== Problems and tasks ==
a: Going by the email thread on SymPy documentation, what does Nicolas Guarin say is the state of some of the wiki pages?
b: Check each statement against the email thread on SymPy documentation. Answer yes if it agrees and no if it does not, and quote the deciding words exactly.
(i) In Mathematica, the documentation of Sin includes a plot of the function.
(ii) Information of this kind is easier to find for SymPy than for Mathematica.
(iii) The thread suggests that a student could put together a framework for generating documentation of the standard maths functions.

== Source text ==
════════════════════
Hi,

On Thu, Aug 6, 2020 at 4:10 PM David Bailey <d...@dbailey.co.uk> wrote:
>
> On 06/08/2020 00:47, Nicolas Guarin wrote:
>
> I agree that this would be good for the project but maybe it would be a good 
> idea to polish the documentation a bit. Some of the pages in the wiki are 
> somewhat outdated and they are on the first results in a web search.
>
> Assuming you are talking about the user level documentation,  I very much 
> agree.
>
> If you look up even the simplest function - e.g. Sin[] - in Mathematica, you 
> get a simple explanation, some examples showing that it can be used with real 
> numbers, and that it 'knows' about special arguments such as Pi/3.
>
> It shows you the power series about zero and a plot of the function. It also 
> shows some properties of the function such as Sin[x] = -Sin[-x] etc etc.
>
> It also shows that Sin can be applied to complex arguments, or even to 
> matrices, and that it can be applied to a high precision floating point 
> number to deliver a high precision result.
>
> That same level of detail is provided for every function - right up to 
> complicated functions like MeijerG. Remember that for functions such as that, 
> the documentation is even more important because there are different 
> conventions as to the order,sign, etc of the arguments.
>
> This might appear like overkill, but it means that wherever you start you 
> will realise a Mathemaica function is far more than just a numerical 
> function. This is also true for SymPy, but the information is harder to find. 
> It is also easy to cut/paste from the documentation into your own code.
>
> Of course, the documentation is massively redundant, but I imagine that the 
> documentation for each function or operation would not be written from 
> scratch, but pulled from some kind of database of information.
>
> Obviously the SymPy documentation can't jump to the Mathematica standard 
> overnight, but maybe a student could put together some sort of framework from 
> which such documentation of the standard maths functions could be generated, 
> and start the process off - then others could contribute information that 
> would fit into the same scheme.
>
> I think that such documentation would make SymPy very much more user-friendly.
════════════════════
== Records supplied ==
r2SCAN+rVV10 run on As2 Cl3 La4 (P3̄m1) finished: mean Bader atomic volume of lanthanum = 23.8 Å3, mean Bader atomic volume of arsenic = 34.0 Å3, mean Bader atomic volume of chlorine = 31.2 Å3
r2SCAN+U+rVV10 run on Br6 Cr1 Na2 Sn1 (P1) finished: mean Bader atomic volume of sodium = 9.6 Å3, mean Bader atomic volume of chromium = 12.8 Å3, mean Bader atomic volume of tin = 23.6 Å3, mean Bader atomic volume of bromine = 38.8 Å3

1. Al4S4TeSe in Imm2: HSE06 energy of mixing from Al2S2Se and Al2S2Te in the I41md structure 1.526 meV/atom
DFT results

- Sr6Pt2Au in P-31m, (11-20) facet, film thickness 14.8 Å: PBEsol (remark: doubtful) DOS within ~0.2 eV of E_F 0.533 states/eV per atom
- Hf3Ir2CuAl3 in P-62m, (10-10) facet, film thickness 18.6 Å: r²SCAN DOS within ~0.2 eV of E_F 0.476 states/eV per atom
- Sr2Ca2Mg in I4/mmm: LDA DOS within ~0.2 eV of E_F 1.216 states/eV per atom
- MgPt2Al in I4/mmm, (100) facet, film thickness 6.1 Å: vdW-DF-cx DOS within ~0.2 eV of E_F 0.404 states/eV per atom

r²SCAN+U gives tetragonal silver nickel rhodium fluoride AgNiRhF₆ [P4₂nm] an atomic volume of 13 Å³ per atom.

Computed values

We ran DFT-r2SCAN on TiGaAl (I41/amd) and found that its volume is 15.6 Å³ per atom.

We ran DFT-r2SCAN on cubic Co2AuTe4 (Fd-3m) and found that its volume is 23.2 Å³ per atom.

When trigonal Ga4Al2O9 (P-3c1) is calculated with DFT-r2SCAN, the volume is 9.3 Å³ per atom.

When rhombohedral Ag3NpBr8 (R-3m) is calculated with r²SCAN+rVV10, the volume is 29.0 Å³ per atom.

We ran r²SCAN+U on orthorhombic nickel(III) phosphate (Cmcm) and found that its volume is 10.5 Å³ per atom.

When tetragonal TaNb2Tc3 (P4/mmm) is calculated with DFT-r2SCAN, the volume is 16.0 Å³ per atom.

We ran DFT-r2SCAN on monoclinic Sr6IrIn2 (P2_1/c) and found that its volume is 40.9 Å³ per atom.

When Yb(CO3)(OH) (P212121) is calculated with DFT-r2SCAN, the volume is 10.0 Å³ per atom.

Computed values

An O atom (bonded to 1 In, 1 Ga and 1 Zn; 2.55 Å from the defect) at an O vacancy holding one H (charge -1; as H on metal; the missing O was bonded to 1 In and 2 Zn; nearest metals Zn at 1.9 Å, In at 2.2 Å, Zn at 2.4 Å, Ga at 3.0 Å and Zn at 3.5 Å) in amorphous InGaZnO4 was studied in r2SCAN (remark: such values missed their lab check; a learned potential made the glass; metals trap two of the electrons, and in HSE06 such forms are almost never as stable as charge +1), where its C_Q (e²qQ/h) of ¹⁷O equals 5.65 MHz and its asymmetry ηQ of the quadrupole coupling tensor equals 0.76.
Within r2SCAN+rVV10, a free-standing wurtzite (P6_3mc) GaN(0001) slab with 3 cation layers (2×2 surface unit cell, area 35 Å², 3 F⁻ added to the positively charged face and an equal number of H⁺ to the negatively charged face) (remark: not checked against measurements) is found to have an average M–F_2c bond length on the positive polar face of 2.09 Å, a mean QTAIM charge of F with 2 nearest-neighbour cations at the polarisation's positive face of -0.77 e, an average M–N_4c bond length on the positive polar face of 1.95 Å and a mean QTAIM charge of N with 4 nearest-neighbour cations at the polarisation's positive face of -1.58 e.
the C + Ir system (two neutral atoms in free space) (lowest-energy state found, separate α and β spatial orbitals) was studied in scalar-relativistic r2SCAN, where its expectation value of the total spin-squared operator S² at r = 0.2 Å equals 0.76, its expectation value of the total spin-squared operator S² at r = 0.25 Å equals 0.76, its expectation value of the total spin-squared operator S² at r = 0.3 Å equals 0.76, its expectation value of the total spin-squared operator S² at r = 0.35 Å equals 0.76, its expectation value of the total spin-squared operator S² at r = 0.4 Å equals 0.76 and its expectation value of the total spin-squared operator S² at r = 0.45 Å equals 0.76.
the 180° DW on (100) in o-HfO2 (Pca21) (tetragonal motif preserved, 0.5 u.c. polar-layer shift, strains εaa = -3% and εbb = 0% transverse to the polarization) was studied in r2SCAN+rVV10 (remark: not checked against measurements), where its ΔP across the domain wall with O confined to its cation tetrahedron equals 116.4 μC cm⁻² and its expansion perpendicular to the domain wall equals -1 pm.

Computed values

[r2SCAN+rVV10] clean Ir(111), etch step CHF3(g) → CHF2 (on 1 Ir) + F (on 1 Ir) (CHF3 breaking its C-F bond), 1.02 nm² surface cell (remark: a structure isn't fully relaxed): transition-state Bader charge of the reacting Ir atom = 0.27 e, transition-state Bader charge of the reacting C atom = 1.52 e, transition-state Bader charge of the reacting F atom = -0.61 e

According to PET-OMat-S (machine-learned potential), monoclinic Rh4TiHf3Si4 (Pm, No. 6) has an atomic volume of 15.6 Å3/atom.
At the DFT (r2SCAN) level, orthorhombic Ca2Sr2SiGe (Imma, No. 74) shows an atomic volume of 31.5 Å3/atom.
At the DFT (r2SCAN) level, orthorhombic VO2 (vanadium dioxide) (Cmcm, No. 63) shows an atomic volume of 11.7 Å3/atom. Experimentally, VO2 (P21/c) has a volume of 9.84 Å³/atom (diffraction).
According to DFT (r2SCAN), tetragonal BiAgOSe (P4/nmm, No. 129) has an atomic volume of 19.1 Å3/atom.
At the SevenNet-0 (machine-learned potential) level, cubic Rh2MnSi (Fm-3m, No. 225) shows an atomic volume of 13.5 Å3/atom.
According to DFT (PBEsol), Ba2MgSi2O7 (P-421m) has an atomic volume of 15.1 Å3/atom.
At the hybrid DFT (HSE06) level, AlNbO4 (I41md) shows an atomic volume of 10.2 Å3/atom.
At the PET-OMat-S (machine-learned potential) level, orthorhombic Au3Ba6SbAs2 (Immm, No. 71) shows an atomic volume of 33.8 Å3/atom.
At the SevenNet-l3i5 (machine-learned potential) level, Ta6AgAu3 (Amm2) shows an atomic volume of 18.1 Å3/atom.
According to DFT (PBEsol), Cs2PaF7 (C2/c) has an atomic volume of 18.2 Å3/atom. In experiments on it, the volume is 18.07 Å³/atom (100 K, diffraction).
At the r2SCAN+rVV10 level, tetragonal Sn5GaMg4 (P4/mmm, No. 123) shows an atomic volume of 23.1 Å3/atom.
According to r2SCAN+D3(BJ)-ATM, monoclinic CuScSeS (Cm, No. 8) has an atomic volume of 19.1 Å3/atom.
At the DFT (LDA) level, orthorhombic InAl2As3 (Cmc2_1, No. 36) shows an atomic volume of 23.8 Å3/atom.
At the PET-OMat-S (machine-learned potential) level, Tb2BiO2 (I4/mmm) shows an atomic volume of 20.8 Å3/atom.
According to MACE-MPA-0 (machine-learned potential), orthorhombic Pt2IrRh (F222, No. 22) has an atomic volume of 14.8 Å3/atom.
According to r2SCAN+D3(BJ)-ATM, orthorhombic W5Nb2Ta2 (Immm, No. 71) has an atomic volume of 16.6 Å3/atom.
According to DFT (r2SCAN), triclinic Zn12Sb5As3O24 (P1, No. 1) has an atomic volume of 16.0 Å3/atom.
At the EAM (force field) level, Au (Im-3m) shows an atomic volume of 17.0 Å3/atom. In experiments on Au (Fm-3m), the volume is 16.96 Å³/atom (diffraction).
According to DFT (r2SCAN), orthorhombic Ga4In8Sb9P3 (Fmm2, No. 42) has an atomic volume of 30.5 Å3/atom.
According to r2SCAN+D3(BJ), Bi4SSeTe4 (Cm) has an atomic volume of 32.2 Å3/atom.
At the hybrid DFT (HSE06) level, trigonal BiSb3Si6S18 (P3, No. 143) shows an atomic volume of 27.3 Å3/atom.
According to PET-OMat-S (machine-learned potential), orthorhombic ordered Zr1.75Ti0.25Si (Amm2, No. 38) has an atomic volume of 19.0 Å3/atom.
At the SevenNet-l3i5 (machine-learned potential) level, TiV3N4 (Pm-3m) shows an atomic volume of 9.0 Å3/atom.
At the MACE-MPA-0 (machine-learned potential) level, Ti3VS8 (Immm) shows an atomic volume of 19.0 Å3/atom.
According to GAM, orthorhombic In2ZnCaN2 (Imma, No. 74) has an atomic volume of 17.9 Å3/atom.
At the DFT (r2SCAN) level, tetragonal InPt2Y2 (P4/mbm, No. 127) shows an atomic volume of 22.0 Å3/atom.
According to PET-OMat-S (machine-learned potential), orthorhombic CoZr2Ge (Pmc2_1, No. 26) has an atomic volume of 17.8 Å3/atom.
At the mBEEF level, Al2Te2Se (I41md) shows an atomic volume of 35.2 Å3/atom.
According to DFT (r2SCAN), cubic AuCo4Sc (F-43m, No. 216) has an atomic volume of 13.3 Å3/atom.
At the DFT (r2SCAN) level, tetragonal Ni2PdTi2 (P4/mbm, No. 127) shows an atomic volume of 13.5 Å3/atom.
According to PET-OMat-S (machine-learned potential), Cs2UI6 (P-3m1) has an atomic volume of 51.3 Å3/atom.
At the DFT (r2SCAN) level, orthorhombic Co4Mg2As3P (Amm2, No. 38) (remark: doubtful) shows an atomic volume of 14.4 Å3/atom.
════════════════════
== Results by task ==
a: They are somewhat outdated.

b:
(i) Yes: "It shows you the power series about zero and a plot of the function."
(ii) No: "This is also true for SymPy, but the information is harder to find."
(iii) Yes: "maybe a student could put together some sort of framework"